Work request
According to the passage on Elizabeth O'Neill Verner, under whom did she spend two years at the Pennsylvania Academy of Fine Arts?

Passage to read
○ ○ ○ ○ ○

One of the South's leading artists during the 1920s and 30s, Elizabeth O'Neill Verner depicted a variety of subjects, including landscapes, florals, portraits and genre studies, but she was chiefly admired for her poetic evocations of Charleston --- its architecture, its alleyways, its vendors and views. "She has caught the spirit," playwright DuBose Heyward wrote. "Only an artist who shares the traditions that form the spiritual background of his locale can hope to capture this elusive element'(Heyward, qtd. in "The News and Courier," 1979).

Born in Charleston, the daughter of a rice broker, Verner began drawing as a child, and studied locally with Alice Huger Smith before spending two years under Thomas Anshutz at the Pennsylvania Academy of Fine Arts. Returning to Charleston in 1903, she married Pettigrew Verner and raised two children. During this period, she studied informally, painting scenes of Charleston in her spare time, and studying Japanese prints and printing techniques with Alice Smith. In 1923 she took up etching. Two years later she established her own studio and began a successful career as a printmaker and pastellist. Verner exhibited often and widely, and the Metropolitan Museum of Art, the Museum of Fine Arts, Boston, and other institutions acquired examples of her work.

○ ○ ○ ○ ○

Supplied information

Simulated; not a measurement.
{"formula": "Ca2RuIrO6", "space_group": "C2/m", "property": "orbital make-up of the electronic states", "method": {"name": "r²SCAN, with Löwdin's projections of the states", "program": "our DFT code", "known_error": "In our tests on 61 crystals, our DFT code and VASP agreed within 0.05 eV on a centre and 1 point on a share nine times in ten, but another choice of orbitals often changes a share by 10 to 60% of itself, and typically moves a centre by 0.1 eV, or by 0.3 for an early metal's d and 0.7 for a metal's p."}, "notes": ["Our DFT code projects the states on free atoms' orbitals, made orthogonal by Löwdin's method, and our own script averages over energy, so counts and shares are approximate.", "A shell's centre is the mean energy of the middle 80% of its filled states, over all its element's atoms, and its marks are the means around their 10% and 90% points. Its count includes its share of the bonds, so a formally empty shell has one too.", "What a shell has below the lowest energy that is counted, as in the 2s bands of N, O and F, is left out, so its count can be short.", "Energies are from the valence-band top, and states are counted down to −12 eV. A shell may have gaps between its marks, so its centre is a mean and needn't be a level. Weight in a distant band can pull a mark far out, and the centre too.", "The shares of the highest filled and the lowest empty state are means over any states that are degenerate with them. Those within 0.3 eV can differ, since a flatter band nearby can outweigh that state.", "The rest of the states lies in shells that aren't named, such as most elements' outer s, or in no orbital, as between the atoms. Most metals' empty p shells aren't projected on, so their neighbours' counts and shares take in part of that weight.", "The empty d shell of Ca is projected on for the shares, and not for the counts.", "The d shell of Ca is wide enough to take in part of the neighbours' states, so its weight in the filled states can be too high.", "These states are calculated without spin–orbit coupling, which would split Ir 5d.", "The remaining notes are on the crystal's structure and ground state.", "The magnetic orders were compared without spin–orbit coupling, which is strong on Ru and Ir, and can change which is lowest.", "r²SCAN can choose the wrong magnetic order, or give one to a crystal that really has none."], "caution": "The crystal's structure or ground state is in some doubt; see the notes after the results.", "structure": {"cell": {"a": 9.762, "b": 3.158, "c": 7.287, "beta": 90.13}, "sites": [["Ca", "4i", 0.249, 0, 0.7519], ["Ru", "2a", 0, 0, 0], ["Ir", "2c", 0, 0, 0.5], ["O", "4i", 0.0743, 0, 0.2486], ["O", "4i", 0.3736, 0, 0.4517], ["O", "4i", 0.3732, 0, 0.052]], "relaxed_in": "r²SCAN", "starting_structure": "a calculated one, made by putting other elements into a structure from the Materials Project or the Crystallography Open Database and relaxing it with the learned potential PET-OMat"}, "values": {"filled_shells": {"Ru 4d": {"electrons_per_atom": 5.9, "centre_eV": -3.61, "lower_mark_eV": -6.7, "upper_mark_eV": -0.6}, "Ir 5d": {"electrons_per_atom": 6.7, "centre_eV": -3.65, "lower_mark_eV": -7.1, "upper_mark_eV": -0.5}, "O 2p": {"electrons_per_atom": 5.0, "centre_eV": -4.26, "lower_mark_eV": -6.8, "upper_mark_eV": -1.7}}, "shares_within_0.3_eV_of_the_valence_band_top_percent": {"O 2p": 37, "Ir 5d": 34, "Ru 4d": 25, "Ca 3d": 2, "the rest": 2}, "shares_within_0.3_eV_of_the_conduction_band_bottom_percent": {"Ir 5d": 50, "O 2p": 33, "Ru 4d": 12, "Ca 3d": 2, "the rest": 3}, "shares_of_the_highest_filled_state_percent": {"Ir 5d": 52, "O 2p": 40, "Ru 4d": 4, "Ca 3d": 1, "the rest": 2}, "shares_of_the_lowest_empty_state_percent": {"Ir 5d": 64, "O 2p": 30, "Ca 3d": 1, "Ru 4d": 1, "the rest": 4}}, "ground_state": {"method": "r²SCAN", "program": "our DFT code", "energy_above_hull_meV_per_atom": 6, "magnetic_order": "antiferromagnetic"}, "notes_on_the_results": {"notes": ["The remaining notes are on the crystal's structure and ground state.", "In its magnetic order, a distortion strains the crystal by up to 0.5% and shifts atoms by up to 0.02 Å, which is averaged out in the structure that is given.", "Without a U, the gap in r²SCAN of a compound with moments on an open d shell can be several times too narrow."]}, "run_times": {"this_property": ["Our DFT code, r²SCAN single point with density of states, 2 runs (20 atoms, 120 k-points, 960-point k-mesh for the density of states, spin-polarised): 79 to 96 s each on 16 vCPUs (AMD EPYC).", "Of these, the runs added for the analysis of the shells (methods run: r²SCAN) used 26 vCPU-minutes.", "Of these, the runs added for the analysis of the band edges (methods run: r²SCAN) used 21 vCPU-minutes.", "A calculation may also rest on runs that weren't added for it."]}}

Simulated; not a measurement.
{"formula": "Ca2Ag3F7", "space_group": "Cmc2_1", "property": "relaxed structure and formation energy", "method": {"name": "r²SCAN", "program": "dft", "known_error": "On oxides and halides in our tests, it missed measured formation enthalpies by 0.07 eV per atom and volumes by 1% on average. Its competing phases and elements may have used any of our builds. Put on one zero, their energies agreed within 0.13 meV per atom in nine of ten, but about one magnetic run in fifty ended in another state."}, "notes": ["The hull is built from a list of measured and predicted phases of these elements, in the same method. Most of those were relaxed by a learned potential and then loosely by DFT, which in a few left the potential's cell as it was.", "In our tests the cohesive energies of 22 transition metals missed by 0.4 eV per atom on average, and a compound carries its elements' errors in proportion.", "A label such as Ag1 counts that element's sites, in the structure's order.", "The formation energy is relative to fcc Ag, fcc Ca and F₂ molecules.", "Our list of phases has no other structure of this formula, so none was compared.", "r²SCAN puts Cu's and Ag's filled d levels too high, so such a compound's gap is typically 1 to 2 eV too narrow, and can close."], "values": {"formation_energy_eV_per_atom": -2.628, "energy_above_hull_meV_per_atom": 74, "cohesive_energy_eV_per_atom": 4.2, "band_gap_eV": 1.86, "gap_is_direct": false, "least_direct_gap_eV": 1.96, "density_g_per_cm3": 4.89, "volume_Å3_per_atom": 15.19, "magnetic_order": "none", "dimensions_of_bonding": 3, "is_polar": true, "nearest_neighbours_Å": {"Ca–F": 2.23, "Ag–F": 2.28}, "neighbours": {"Ag1": "6 F (3 at 2.39, 1 at 2.48 and 2 at 2.57 Å) [distorted AgF₆ trigonal prism]", "Ag2": "5 F at 2.28 to 2.54 Å and 2 Ag at 3.19 Å [distorted AgF₅ square pyramid]", "Ca": "6 F at 2.23 to 2.30 Å [CaF₆ octahedron, angles 81 to 99°]", "F1, F2 and F3": "2 Ca at 2.23 to 2.30 Å and 2 Ag at 2.39 to 2.57 Å", "F4": "1 Ca at 2.27 Å and 3 Ag (1 at 2.28, 1 at 2.36 and 1 at 2.48 Å)"}, "shortest_distances_of_other_pairs_Å": {"Ag–Ca": 3.41}, "lowest_mixture_of_other_formulas": [{"formula": "AgF", "space_group": "P6_3/mmc", "share_of_atoms": 0.5, "formation_energy_eV_per_atom": -1.159, "structure_is_from": "our own calculations"}, {"formula": "CaF2", "space_group": "Fm-3m", "share_of_atoms": 0.5, "formation_energy_eV_per_atom": -4.245, "structure_is_from": "the Materials Project"}], "energy_above_that_mixture_meV_per_atom": 74}, "structure": {"cell": {"a": 21.08, "b": 5.689, "c": 6.081}, "sites": [["Ag", "4a", 0, 0.2208, 0], ["Ag", "8b", 0.2158, 0.3024, 0.1487], ["Ca", "8b", 0.102, 0.249, 0.5662], ["F", "4a", 0, 0.3799, 0.6209], ["F", "8b", 0.0698, 0.0548, 0.2684], ["F", "8b", 0.1393, 0.4509, 0.8585], ["F", "8b", 0.1951, 0.0802, 0.4679]], "relaxed_in": "r²SCAN", "before_relaxation": {"source": "a calculated one from the Alexandria database", "space_group": "Cmc2_1", "cell": {"a": 21.373, "b": 5.921, "c": 6.174}, "sites": [["Ag", "4a", 0, 0.2239, 0], ["Ag", "8b", 0.2055, 0.2732, 0.1218], ["Ca", "8b", 0.1008, 0.2513, 0.5553], ["F", "4a", 0, 0.382, 0.6111], ["F", "8b", 0.0718, 0.0464, 0.2622], ["F", "8b", 0.1348, 0.4526, 0.8473], ["F", "8b", 0.1976, 0.1084, 0.4759]]}}, "notes_on_the_results": {"notes": ["DFT reaches this structure both by itself and after a learned potential has taken the relaxation's first steps. No distortion of lower symmetry was looked for, except any that an order of spins or orbitals brings, so the crystal may be unstable against one.", "Through its 6 F, Ag1 shares edges with 2 Ag and 4 Ca, and corners with 2 Ag (Ag–F–Ag 129°) and 4 Ca. Through its 5 F, Ag2 shares edges with 2 Ca, and corners with 8 Ag (Ag–F–Ag 84 to 144°) and 3 Ca. Through its 6 F, Ca shares edges with 4 Ag, and corners with 5 Ag and 5 Ca (Ca–F–Ca 135 to 138°).", "The AgF in the mixture lies 20 meV per atom below a measured form, which is in space group Fm-3m (COD 9008598).", "No moments survive from a start with parallel spins.", "The band gap is indirect, from the zone-boundary point k = (0.5, 0.5, 0) to Γ. The least direct gap lies at Γ. Here k is in the reciprocal axes of the conventional cell."]}, "run_times": {"relaxation_and_ground_state": ["The learned potential PET-MAD, first guess at the structure, which DFT may not use (24 atoms): 19 s on 4 vCPUs (AMD EPYC).", "r²SCAN single point, 2 runs (24 atoms, 36 k-points, spin-polarised): 38 to 41 s each on 4 vCPUs (AMD EPYC).", "r²SCAN single point (24 atoms, 144 k-points): 17 s on 16 vCPUs (AMD EPYC).", "r²SCAN relaxation, 2 runs (24 atoms, 6 steps): 15 s (20 k-points) and 16 s (36 k-points) on 16 vCPUs (AMD EPYC).", "r²SCAN single point with band energies, 2 runs (24 atoms, 36 k-points): 18 s (bands at 26 k-points) and 27 s (bands at 74 k-points) on 16 vCPUs (AMD EPYC).", "Together these used 31 vCPU-minutes."]}}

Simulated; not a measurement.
{"material": "amorphous Ge₁₆Se₅₀Te₃₄", "nominal_atomic_percent": {"Ge": 16.0, "Se": 50.0, "Te": 34.0}, "how_its_cells_were_made": "A learned potential (a NEP) cooled 6 melts of about 100 atoms (starting temperature 1200 K) at 0.7 K/ps, under 0.3 GPa, and another, PET-MAD, annealed them. VASP, in r²SCAN+rVV10 without spin, then relaxed each glass's atoms and volume at 0 K. The melts were cooled under a load, which was chosen to bring six trial glasses near their measured densities. So fast a quench leaves more disorder than a real glass has, and the composition may really crystallise or unmix.", "cell": "Number 5 of 6. One cell's values scatter about the glass's.", "atoms_in_the_cell": {"Ge": 16, "Se": 50, "Te": 34}, "structure": {"method": "A learned potential's quench, last relaxed in r²SCAN+rVV10 by our DFT code.", "cubic_cell_side_angstrom": 14.824, "positions_angstrom": {"Ge": [[0.61, 9.58, 5.62], [5.93, 9.91, 10.04], [13.06, 6.64, 6.6], [13.11, 1.94, 11.4], [5.81, 13.02, 8.43], [11.84, 8.87, 13.23], [1.89, 2.2, 11.24], [6.44, 10.76, 13.51], [11.51, 8.08, 9.69], [5.62, 7.55, 11.85], [0.41, 13.88, 10.64], [2.19, 6.73, 7.04], [8.07, 13.61, 0.15], [13.33, 10.78, 10.56], [4.81, 5.15, 6.41], [3.41, 0.1, 8.92]], "Se": [[9.96, 14.58, 13.79], [6.5, 1.79, 12.04], [12.2, 5.17, 4.87], [12.94, 12.63, 5.31], [13.8, 8.54, 9.91], [11.75, 13.54, 0.03], [4.77, 2.78, 6.38], [7.03, 5.9, 5.86], [3.86, 5.86, 8.49], [3.3, 6.28, 4.98], [12.12, 11.6, 8.68], [1.12, 11.86, 5.35], [5.17, 10.77, 7.97], [8.24, 14.17, 2.47], [6.55, 8.41, 13.88], [0.21, 6.63, 3.42], [1.19, 14.25, 8.44], [0.71, 11.53, 10.91], [9.66, 11.56, 5.33], [11.88, 11.09, 12.42], [1.84, 0.02, 12.26], [8.2, 11.25, 0.21], [13.78, 1.63, 5.32], [14.8, 2.85, 10.0], [11.08, 2.89, 10.67], [1.37, 1.7, 5.62], [4.85, 5.39, 12.11], [7.18, 7.87, 10.02], [10.84, 9.06, 0.52], [4.54, 14.33, 6.91], [7.19, 11.47, 11.33], [6.06, 14.29, 14.05], [12.94, 14.41, 10.93], [3.36, 11.02, 4.86], [14.15, 8.19, 13.57], [0.16, 5.51, 7.48], [14.19, 11.32, 1.96], [10.56, 7.44, 11.81], [10.34, 10.1, 9.05], [2.23, 3.49, 13.2], [1.49, 8.65, 3.59], [1.39, 1.77, 1.59], [1.93, 9.01, 7.51], [3.99, 9.14, 11.15], [3.49, 2.42, 9.46], [5.46, 4.73, 1.74], [11.27, 6.27, 8.19], [13.5, 1.95, 13.72], [8.17, 13.22, 8.02], [4.76, 13.69, 10.46]], "Te": [[6.74, 2.43, 4.83], [10.03, 3.49, 13.95], [0.11, 10.94, 14.39], [8.87, 2.54, 6.78], [3.63, 11.67, 2.33], [12.91, 9.12, 5.86], [6.15, 9.46, 4.21], [7.35, 3.96, 13.02], [3.82, 0.94, 0.97], [4.2, 12.05, 14.08], [12.63, 0.16, 7.06], [9.02, 14.61, 9.96], [4.09, 6.9, 1.28], [11.86, 2.77, 8.19], [9.35, 1.66, 2.27], [4.39, 14.27, 3.14], [11.1, 13.06, 3.7], [7.2, 11.9, 4.78], [2.57, 9.63, 14.47], [7.78, 5.6, 2.33], [7.05, 1.75, 9.49], [6.58, 8.27, 6.7], [1.57, 5.98, 1.15], [12.74, 0.29, 1.91], [13.16, 4.38, 14.71], [7.84, 4.28, 8.89], [13.87, 5.72, 12.43], [0.35, 13.74, 1.99], [1.57, 3.27, 3.66], [2.09, 5.82, 12.26], [10.81, 6.86, 3.62], [10.57, 1.09, 4.76], [12.77, 7.6, 1.72], [9.17, 5.98, 14.76]]}}, "density": {"method": "The volume that VASP's r²SCAN+rVV10 gave after the learned potential's quench.", "known_error": "It was about 4% under the measured density in 32 chalcogenide glasses and films.", "g_per_cm3": 4.82}, "thermal_conductivity": {"method": "Calculated by the harmonic theory of Allen and Feldman, in r²SCAN+rVV10 without spin, by our plane-wave PAW DFT code. That relaxed the cell's atoms again at its volume, to 0.003 eV/Å, and found its force constants by perturbation theory, at 300 eV and Γ. They were interpolated to 4×4×4 wavevectors. The long-ranged forces of the Born charges are left out in this cell, where the filled and empty levels at that k-point, which may be a defect's, lie within 0.5 eV, and the levels there are smeared by 0.05 eV. A mode's diffusivity sums its couplings to the others by the heat flux, and we gave that sum's delta function a Gaussian's standard deviation of 0.33 meV, which is four spacings of the lower half of the modes. The modes have Bose–Einstein statistics, and the structure is frozen at every temperature. Anharmonicity, the long free paths of sound waves, any electrons' heat and a film's interfaces are left out.", "known_error": "It usually reads low, and it failed its check on changes. For about 35 chalcogenide glasses and films at room temperature, it gave a median of about 0.75 of the measured value, and 0.6 to 1.15 for eight in ten. Most bulk selenides read about 0.7, as did Ge₂Sb₂Te₅, the best-measured film, while one laboratory's films and two Te-rich glasses mostly read high. It followed the changes among bulk Ge–Ga–Se glasses, but among like tellurides it did worse than assuming none. Other temperatures are unchecked, and many such glasses soften or crystallise below 600 K.", "at_300_k_w_per_m_k": 0.122, "along_x_y_and_z_at_300_k_w_per_m_k": [0.126, 0.125, 0.116], "by_temperature_w_per_m_k": {"100 K": 0.115, "150 K": 0.119, "200 K": 0.121, "250 K": 0.122, "300 K": 0.122, "400 K": 0.123, "500 K": 0.123, "600 K": 0.123}}, "run_times": ["r²SCAN+rVV10 relaxation, perturbation theory and Allen–Feldman sums in our DFT code (100 atoms): 3,701 s on 16 vCPUs (AMD EPYC)."]}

○ ○ ○ ○ ○

Output
Thomas Anshutz